Culling young layers?

Discussion in 'New Member Introductions' started by Willowmina, Feb 14, 2016.

  1. Willowmina

    Willowmina Out Of The Brooder

    Feb 14, 2016
    HI. I'm a new member, just signed up. I've used this site often as a non-member, but this time I couldn't find a thread to my question. Here goes. What are your thoughts on purchasing layers for say $20 a pop. Keeping them until fall, and then calling them for stewers. I live on an island in Ontario in the summer and winter down south, so I can't keep them. Fresh eggs go for $5 a dozen here and are a boat ride away. Do you think I'd break even over 6 months? Meet chickens work out great, as we can do a couple of small batches each season.

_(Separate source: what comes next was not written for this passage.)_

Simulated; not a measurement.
{"formula": "Zr6CoGa2H10", "space_group": "P-62c", "property": "magnetic moments under pressure", "method": {"name": "r²SCAN, from cells of slightly less and more volume with the shape and atoms relaxed, at 0 K", "program": "dft", "known_error": "In our tests of r²SCAN on three strongly magnetic metals, the net moment's fall with pressure was within 12% of the measured one in two of them, but three times too small in YFe₂, and in 29 crystals whose d ln m/d ln V was 1 or more, another meta-GGA found no magnetic order in half, and typically differed by a factor of two in the rest."}, "notes": ["The remaining notes are on the crystal's structure and ground state.", "r²SCAN can give a metal moments that are too large, or that the real one lacks, and can choose the wrong order."], "caution": "The crystal's structure or ground state is in some doubt; see the notes after the results.", "values": {"log_moment_slope_with_log_volume": 1.13, "hydrostatic_bulk_modulus_GPa": 131}, "structure": {"cell": {"a": 8.05, "c": 7.085}, "sites": [["Zr", "6g", 0.2649, 0, 0], ["Zr", "6h", 0.0481, 0.6263, 0.25], ["Co", "2b", 0, 0, 0.25], ["Ga", "4f", "1/3", "2/3", 0.5507], ["H", "2a", 0, 0, 0], ["H", "6g", 0.723, 0, 0], ["H", "6h", 0.113, 0.409, 0.25], ["H", "6h", 0.2396, 0.1203, 0.25]], "relaxed_in": "r²SCAN", "starting_structure": "a calculated one from the Materials Cloud three-dimensional crystals database, as copied in the data set Massive Atomic Diversity"}, "ground_state": {"method": "r²SCAN", "program": "dft", "energy_above_hull_meV_per_atom": 95, "magnetic_order": "antiferromagnetic"}, "notes_on_the_results": {"notes": ["With 2% less and more volume (steps of 0.02 in ln V), and the shape and atoms relaxed, in the same magnetic order, the pressure changes by +2.72 and −2.51 GPa, which is a bulk modulus of 131 GPa. Each 1% of volume changes a by 0.36% and c by 0.29%.", "The integral of the spin density's size, which is 0.09 μB per atom, changes by −2.27% when squeezed and by +2.25% when stretched, so d ln m/d ln V is 1.13.", "The remaining notes are on the crystal's structure and ground state.", "The ground state's bands, in r²SCAN, touch or overlap only slightly, and that functional can close a real gap."]}, "run_times": {"this_property": ["r²SCAN relaxation in a fixed cell, 7 runs (38 atoms, 252 k-points, spin-polarised): from 50 s to 2.0 min (both of those: 3 steps) on 16 vCPUs (AMD EPYC), summing to 11 min."]}}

Hope this doesn't seem heartless, but I'm an eater and love me some fresh food.
  2. sourland

    sourland Broody Magician Premium Member

    May 3, 2009
    New Jersey
    [​IMG] There is a lot of production left in hens that have only laid part of a season. Given your situation have you considered buying them at X$ per bird and then selling them for .5 X when you head South?
  3. Spookwriter

    Spookwriter Overrun With Chickens

    Feb 23, 2010
    My favorite chicken?

    Original and extra crispy,,,

    You just have to give it more thought than I can, see if
    it works. Need more details.
  4. Willowmina

    Willowmina Out Of The Brooder

    Feb 14, 2016
    Food for thought about re-selling them. I doubt there would be much of a market in our area. It's not like they'd be wasted if they were eaten. Thanks for the idea
  5. Michael OShay

    Michael OShay Chicken Obsessed

    May 14, 2014
    Welcome to BYC. Glad you decided to join our flock. A lot of whether or not your plan would be a profitable venture depends on what eggs cost in your area. When we lived in Hawaii, eggs were $6:00 per dozen so it paid to raise high yield layers to save money on eggs. However here in NW Montana, we can buy eggs for $1:00 per dozen so raising chickens here is just a fun hobby where the chickens are primarily pets. By the time we invest in feed, etc., we'll never make or save any money raising chickens here. It's caused us to re-think the breeds we are going to get this spring. Please feel free to ask any other questions you may have. We are here to help in any way we can. Cheers.
    Last edited: Feb 14, 2016
    1 person likes this.
  6. Pork Pie Ken

    Pork Pie Ken Flockless Premium Member

    Jan 30, 2015
    Africa - near the equator
    Hi and welcome to BYC. You have some good feedback already, but just one thought - as you live on an island and i would imagine most things are a bit pricey - does this also go for chicken feed? If thats also expensive, it could offset any potential profit. Maybe you could start small this year, and if it works, give it the full beans next?

    All the best
    1 person likes this.
  7. drumstick diva

    drumstick diva Still crazy after all these years. Premium Member

    Aug 26, 2009
    Out to pasture
  8. Bluechick2u

    Bluechick2u Chillin' With My Peeps

    Jan 12, 2016
    Prineville, OR
    Silly question: why can't you keep the hens and just travel with them? My best laying hens are 2 years old, the first year for me is not as productive, and my laying hens do not look like they have enough meat to bother. No neighbors would agree to hen sit?
  9. Willowmina

    Willowmina Out Of The Brooder

    Feb 14, 2016
    This feedback is great and I thank all. Others I posted the question to, couldn't conceive of the idea of eating hens before their time. So glad I have true chicken people to talk to now.
  10. Willowmina

    Willowmina Out Of The Brooder

    Feb 14, 2016
    Wish I could, but renting a place in Florida is tough enough with a dog. No neighbours on the island in the winter, mainlanders can barely keep their own. Glad to know about the meat situation, something to ponder for sure.